Jeff Macdonald wrote:
However, that's under Linux. When booting however, Grub sees something else. hd3 becomes hd1! hd1 becomes hd2! Changing grub.conf to point to the correct devices doesn't help. I'm only able to boot using a floppy and specifying root, kernel and initrd command by hand. Has anyone else seen this? This is not a PCI bus ordering thing where ide=reverse would fix things.
Grub can be told to map drives to different locations, essentially fooling the OS into seeing the drives as having a different "letter" in the BIOS. It could be that you have some of that going on in a menu.lst or grub.conf file. I'll wager that it may have been added automagically by the install software of either Fedora or Gentoo.

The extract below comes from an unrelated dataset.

Crystal & Space group & System & Theory & Lowest optical phonon frequency at Γ (imaginary shown as negative) [cm⁻¹] \\
\hline
CoCu₂Ga intermetallic & P4mm, tetragonal & - & PET-OMat-S (machine-learned potential) & 146.4 \\
ordered W₀.₅Mo₀.₅N & P3m1, trigonal & +1.5% uniaxial strain along [0001] & PBEsol & 93.52 \\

When I configured a workstation to dual boot with MS Windows 2000 on a second hard disk, I had to use grub's map command to fool Windows into believing it was on the first BIOS drive, or Windows would not boot.
Look in the grub config files, usually under /boot/grub subdirectory, for lines like the following:
map (hd1) (hd0)
Where hd1 and hd0 could be other grub drive specifications.
Another possibility could be the Adaptec controllers playing with the BIOS' view of the drives and their ordering. I've not ever used an Adaptec IDE controller, but I did have to reconfigure an AHA-2940 controller in order to get it to work properly with grub on the system described above.